For the problem of bright stars, the increased quantum efficiency of CCDs is of no help, since there are already plenty of photons. Indeed, the limiting factors in precision are things like scintillation (worse for small apertures), small tranparency variations (site dependent), and flat-fielding errors (acute problem for CCDs). Whereas there is plenty of traditional single-channel photometry published that's limited mainly by the precision of the standard stars, there has yet to be published a paper with CCD "all-sky" photometry that has an external accuracy better than about 0.01-0.015 mag. The best such CCD work I've seen is by a guy named Alistair Walker, a South African now working at CTIO. The best differential photometry (where comparison stars are on the same CCD frame as the target stars) has been done by Ron Gilliland, whose study of microvaribility in solar-type stars in M67 set the standard in this regard. He used 4-meter class telescopes on 13th magnitude stars, took literally tens of thousands of frames (he had to use a Cray machine to process them!), yet his rms errors per observation were about 0.008 mag. And this was despite the fact that he had not just a few but scores of comparison stars on the chip. In a set of 1-minute integrations on two stars using the Lowell 53cm photoelectric photometer, I get rms errors of 0.002-0.003 mag., and can "reduce" the results in about 20 seconds using a pocket calculator. So on bright stars, photomultiplier tubes win big, not only in sheer precision, but also in reducing the data to magnitudes.

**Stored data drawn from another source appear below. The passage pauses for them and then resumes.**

Within r²SCAN+SOC, Sb substituting for Ge (site 1 of 4) in Sn2Si5Ge7 [I-4m2] (1 in 14) (remark: doubtful: it includes the strain energy of another functional's geometry) is found to have a substitution energy E_sub of 1.04 eV.
Ga_B (9-fold site) in monoclinic NbZrB2 [#5] (1 out of 14) was studied in PET-OMat-S (machine-learned potential), where its substitution energy E_sub equals 1.90 eV.
Fe substituting for Mo in MoNi2Si3 [Pmc21] (1 in 4) was studied in r²SCAN+rVV10, where its substitution energy E_sub equals 1.04 eV.
Within r2SCAN meta-GGA, Al_Zn (site 2 of 2) in orthorhombic GaZn3Hf2 [#69] (1 out of 18) is found to have a substitution energy E_sub of -0.30 eV.
Cu_Pd (11-fold site) in monoclinic GaPd6Ca2 [#12] (1 out of 24) was studied in PET-OMat-S (machine-learned potential), where its substitution energy E_sub equals 0.43 eV.
P_As in a sheet of SnAsTe3 (1 out of 7) was studied in HSE06 hybrid DFT (remark: doubtful: the cells may differ in a second way, such as a distortion that only some of them made, so their differences needn't come from the stated change), where its substitution energy E_sub equals 0.20 eV.
Pb_Bi in triclinic CrBiS3 [#2] (1 out of 6) was studied in r2SCAN meta-GGA (remark: doubtful: it includes the strain energy of another functional's geometry), where its substitution energy E_sub equals -0.06 eV.
Within r²SCAN+rVV10, P substituting for S (site 4 of 8) in WMo4S8Se2 [Cm] (1 in 24) is found to have a substitution energy E_sub of 1.81 eV.
Zn_Cu (next to 4 As and 6 Cu) in rhombohedral Cu4CaAs2 [#166] (1 out of 16) was studied in GAM (remark: doubtful: it includes the strain energy of another functional's geometry), where its substitution energy E_sub equals 0.17 eV.
Within r²SCAN+rVV10, Br_O in delafossite silver aluminium oxide [#166] (1 out of 14) is found to have a substitution energy E_sub of 5.34 eV.
Within HSE06+D3(BJ), W_Si in orthorhombic silicon(IV) selenide (1 out of 16) (remark: doubtful: it includes the strain energy of another functional's geometry) is found to have a substitution energy E_sub of 2.82 eV.
B substituting for Zn (site 2 of 4) in Zn4S3Se [Pmc21] (1 in 16) was studied in DFT (PBEsol), where its substitution energy E_sub equals 3.31 eV.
Compound; Space group; Method; Remark; Lowest Γ-point phonon frequency excluding acoustic modes (imaginary reported as negative) [cm^-1]
ZrPd3Ge2Si2; Pm; DFT (PBEsol); -; 59.39
hexagonal Hf3V3GeSi2; P-62m, No. 189; PET-OMat-S (machine-learned potential); -; 102.3
ScCa2TaO6; P4/mmm; MACE-MPA-0 (machine-learned potential); -; -133.8
trigonal NiCu2In3; P3m1, No. 156; SevenNet-l3i5 (machine-learned potential); -; 27.48
Pb2Ti2O5; P4/mmm; HSE06 hybrid DFT; -; -209.9
monoclinic Cd2Hg2S3Se; Pm, No. 6; Stillinger-Weber (force field); -; 59.16
triclinic C4H6O2S2; P-1, No. 2; rVV10; -; 54.08
monoclinic Mn16SnGe; C2/m, No. 12; PET-OMat-S (machine-learned potential); -; 82.15
K4Au2PBi; Amm2; PET-OMAD-S (machine-learned potential); -; 31.55
orthorhombic Ag3BrI2; Imm2, No. 44; DFT (PBEsol); -; 22.20
cubic ZnFe3S4; P-43m, No. 215; MACE-MPA-0 (machine-learned potential); not the ground state; 82.51
HgGa2SSe3; P1; PET-OMat-S+D3(BJ) (machine-learned potential); -; 47.19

Computed values

Crystal & Symmetry & System & Functional & Remark & Result & experiment \\
\hline
MgZn2O3 & P-3m1 & biaxially strained by +1.5% in the (0001) plane & SevenNet-0 (machine-learned potential) & - & E_strain 4.108 meV atom⁻¹; mean in-plane normal stress in the tension-positive convention 4.341 GPa & - \\
Ga2SeTe2 & - & 2D form, at the lattice parameters of Sb2SeTe2 & PET-OMAD-S (machine-learned potential) & - & lowest ω_opt(Γ) (< 0 if imaginary) -108.7 cm⁻¹ & - \\
Ca3Sr & P63/mmc & - & PBEsol & - & ΔH_f 0.01 eV atom⁻¹ & - \\
lonsdaleite (C) & - & biaxially strained by +2% in the (0001) plane & SCC-DFTB (tight binding) & without LO-TO splitting & highest optical phonon frequency at Γ 1345 cm⁻¹ & unstrained C (diamond, Fd-3m): highest zone-centre phonon = 1332 cm⁻¹ (single crystal, T2g, Raman) \\
ReB2 & Pmmn & - & r2SCAN & - & density of states N(E) averaged over approximately E_F ± 0.2 eV 0.273 states/eV per atom; T_m 2370 K & ReB2 (P63/mmc): melting point = 2673 K (thermal analysis) \\
CoPdNi & P3m1 & -3% biaxial strain in the (11-20) plane & PBEsol & - & ε_⊥ (normal to the (11-20) plane) 3.016 % & - \\
SiP2O7 & P63/m & biaxially strained by -1% in the (0001) plane & PBEsol & - & ε_⊥ (normal to the (0001) plane) 0.287 % & - \\
HfZrNi6 & P-6m2 & - & PET-OMat-S (machine-learned potential) & without LO-TO splitting & highest optical phonon frequency at Γ 250 cm⁻¹ & - \\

Recently Robert Mutel (Univ. Iowa), who runs an excellent small telescope CCD facility (it's a 7-inch Starfire refractor with an ST-6), asked me about observing Algol for a project to look for some kind of relativistic effects. Despite having a 26 arcmin field of view on his camera, there are no stars less than _nine_ magnitudes fainter than Algol appearing in the field. Although he can observe mag. 12 stars without difficulty, getting enough photons for them without completely blasting out mag. 3 Algol (and the chip) is not possible, since the dynamic range of the typical chip is around seven magnitudes between saturation and not-enough signal.

So I see CCDs and photomultipliers as complementary: there are things one can do that the other cannot. If you want high precision, you go with tubes, if you need to go faint or do surface photometry, you go with CCDs. For similar dwell times and moderate precision, you gain about two magnitudes with a CCD in the limit compared to a first-rate tube: one magnitude comes from the raw "speed" (quantum efficiency) of the chip, the other comes from having taken the sky background readings at the same time and more accurately than can be done with a tube. Yes, small telescopes reach 20th magnitude or something with a CCD, but the noise level is about 1:1, and photometry of such stars is useless. Amateur observers rarely observe with filters, which are _required_ to make the measurements useful, but inevitably reduce one's limiting magnitude. On top of that, most variable stars (or asteroids, etc.) you'd want to study vary fast enough that exposures need to be no longer than about 10 minutes in order to sample the lightcurve adequately, which puts another crimp on the faint limit. (All this is part of the "no free lunch" principle.)

The eye and photography still have a place in astronomy: all the decently bright comets are discovered by amateurs either visually or photographically (a few CCD comet hunters are out there, too); following Mira variables is done almost entirely visually; supernovae are still discovered visually (one just last week, in fact). The best thing about the eye is convenience: you can be out there for quick scans much more often than is likely even with an automated telescope. The eye isn't real accurate for photometry, but the "image- processing" is done with amazing speed, and the knowledgable user can get reliable and consistent results.